This book is the result of a collective effort of more than two dozen scientists, all sharing an interest in finding effective solutions to the imminent crisis of global warming and large-scale alterations of the Earth system. Our common goal was to develop new ideas and insights that may assist negotiations of new global agreements on global climate governance for the period after 2012, when the current commitment period under the 1997 Kyoto Protocol to the 1992 United Nations Framework Convention on Climate Change expires.

Many have described the creation of a stable long-term architecture for global climate governance as one of the largest political challenges of our time, with tremendous implications for most areas of human life. These implications range from far-reaching reforms in the richer industrialized countries with high per capita emissions of greenhouse gases to the parallel quest of the many poorer societies in the developing world to lift the living standards and eradicate poverty while limiting growth in greenhouse gas emissions to the extent possible. While mitigation of global warming must have centre stage in current policies to prevent further build-up of greenhouse gases in the atmosphere, it is also vital to prepare for a world that may be substantially warmer than today due to failed or belated climate policies in the past. This book thus addresses both governance for mitigation and governance for adaptation, and, in particular, possible synergies and conflicts between both policy objectives.
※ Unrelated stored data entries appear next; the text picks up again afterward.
Simulation summary

crystal & space group & system & theory & remark & result \\
\hline
In-Ga-Zn oxide (amorphous, 3:1:2 metal atomic ratio) & - & In atom (neighbours O at 2.07, 2.14, 2.28 and 2.29 Å; nearest metal In at 2.98 Å; 1.96 Å from the defect) with the most spin in its sphere at an O vacancy (charge +1; the missing O was bonded to 3 In and 1 Ga; nearest metals In at 2.0 Å, In at 2.2 Å, In at 2.3 Å, Ga at 2.9 Å and Zn at 3.2 Å) & HSE06 on r2SCAN geometries & not checked against measurements; a learned potential made the glass; this method's Ga and In couplings were 30 to 70% too small in two measured radicals; the isotropic part lacks core polarization; this form is never the stable one in HSE06 & A_iso(¹¹⁵In) 2720 MHz; ¹¹⁵In hyperfine interaction along the principal axis of weakest coupling 2647 MHz; intermediate-magnitude principal value of the ¹¹⁵In hyperfine tensor 2651 MHz; principal hyperfine parameter Aii of ¹¹⁵In (largest in magnitude) 2862 MHz \\
gas-phase dissociative ionization e⁻ + Se(NH2)(NEtMe) → Se(NH2) + NEtMe⁺ (rearranged) + 2 e⁻ & - & - & ωB97M-V//ωB97X-D3(BJ) & not checked against measurements & Eth (thermochemical, 0 K) 7.08 eV \\
gaseous SiH2(OH)2 & - & name: dihydroxysilane & binary-encounter-Bethe (BEB) theory on Hartree-Fock orbitals with an ωB97M-V threshold & not checked against measurements & total electron impact ionisation cross-section at 100 eV 6.71 Å²; total electron impact ionisation cross-section at 200 eV 5.57 Å²; total electron impact ionisation cross-section at 500 eV 3.39 Å²; total electron impact ionisation cross-section at 1000 eV 2.08 Å² \\
neutral Cs atom interacting with a neutral Pb atom in vacuum & - & lowest electronic state found, relative to the separated-atom limit & scalar-relativistic MP2 & not checked against measurements; lacks spin-orbit coupling, which matters here & interaction energy ΔE_int at 1.2 Å 173.4 eV; interaction energy ΔE_int at 1.3 Å 118.3 eV; interaction energy ΔE_int at 1.4 Å 82.09 eV; interaction energy ΔE_int at 1.5 Å 57.67 eV; interaction energy ΔE_int at 1.6 Å 40.82 eV; interaction energy ΔE_int at 1.8 Å 20.62 eV \\
Mo(C2H5)F(ads) → Mo(C2H5)(ads) + F(ads) on the Mo(110) surface & - & - & RPBE//rev-vdW-DF2 & this method puts whole depositions too far uphill & reaction energy for separately adsorbed reactants and products 0.58 eV \\
neutral Cu atom interacting with a neutral Sr atom in vacuum & - & energies in the center-of-mass system, collision at zero impact parameter, lowest state found & scalar-relativistic r2SCAN & not checked against measurements & minimum internuclear distance at a collision energy of 1000 eV 0.599 Å; minimum internuclear distance at a collision energy of 3000 eV 0.4168 Å \\
Al(CH3)2ClF_ads → Al(CH3)2F_ads + Cl_ads on aluminum-terminated RuAl(100) & - & - & harmonic transition-state theory on RPBE//rev-vdW-DF2 & - & log10(k1/s⁻¹), forward step, T = 200 °C 7.2; log10(k1/s⁻¹), forward step, T = 300 °C 7.9; log10(k1/s⁻¹), forward step, T = 400 °C 8.4; log10 of the backward rate constant in site⁻¹ s⁻¹ at 300 °C and unit coverages 9.8 \\
4H-silicon carbide & P63mc & Bi dopant on a C site, 4H, hexagonal carbon site, +1 charge state, defect density 1e20 cm⁻³, electron-phonon scattering neglected & r2SCAN + T-matrix and Boltzmann transport & this method missed its lab check on dopants that give free carriers & average phonon-defect relaxation rate 1/τ at 2 THz, mass mismatch only 6.1 ns⁻¹; average phonon-defect relaxation rate 1/τ at 3 THz, mass mismatch only 93 ns⁻¹; average phonon-defect relaxation rate 1/τ at 4 THz, mass mismatch only 930 ns⁻¹; average phonon-defect relaxation rate 1/τ at 6 THz, mass mismatch only 120 ns⁻¹; average phonon-defect relaxation rate 1/τ at 8 THz, mass mismatch only 61 ns⁻¹; average phonon-defect relaxation rate 1/τ at 12 THz, mass mismatch only 80 ns⁻¹ \\
CH4 on am-Al2O3 with a surface OH concentration of 7.2×10¹⁴ cm⁻² & - & coverage 0.90 × 10¹⁴ cm⁻², molecular state & RPA+rSE@PBEsol//r2SCAN+rVV10 & not checked against measurements; one small patch, and a learned potential made the glass; the surface is metastable, as it has a lower form & adsorption energy, negative when adsorption is favourable -0.19 eV \\
TaH2(NH3)Cp2 adsorbed on N-terminated ε-TaN(10-11) & - & - & rev-vdW-DF2 & - & net adsorbate charge (Bader partitioning of the electron density) -0.74 e; ΔWF on adsorption, 1.96 nm² per adsorbate -0.91 eV; highest unscaled harmonic adsorbate frequency ω_max 3442 1/cm \\
Hf–O bond cleavage in Hf(OH)3-OHf(OH)3 (a cluster model of HfO2) by aqueous NH2OH attacking through its O atom & - & 1 M etchant, 3 more waters treated explicitly, bond from the metal to the incoming group forms first & ωB97M-V/SMD//B3LYP-D4 & this method missed its lab check; includes the metal's uptake of water; the metal may hold too few waters; forms with a further bridge, which can be much lower, were left out & electronic energy of the exit-channel complex relative to the separated-reactant asymptote -141.0 kJ/mol \\
neutral Mo atom interacting with a neutral Au atom in vacuum & - & lowest electronic state found, relative to the separated-atom limit & scalar-relativistic PBE0 & not checked against measurements & interaction energy ΔE_int at 1.4 Å 42.15 eV; interaction energy ΔE_int at 1.5 Å 27.36 eV; interaction energy ΔE_int at 1.6 Å 17.31 eV; interaction energy ΔE_int at 1.8 Å 6.090 eV; interaction energy ΔE_int at 2 Å 1.094 eV; interaction energy ΔE_int at 2.2 Å -1.048 eV \\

The research documented in this volume has been part of a larger research programme on Adaptation and Mitigation Strategies: Supporting European Climate Policy (the ADAM Project). The ADAM Project lasted from 2006 to 2009 and was funded as an ‘integrated project’ by a major grant from the European Commission under its sixth framework research programme (Global Change and Ecosystem Priority, contract No. 018476). In total, more than 100 researchers from 26 institutes in Europe, India and China were part of the ADAM Project at one stage.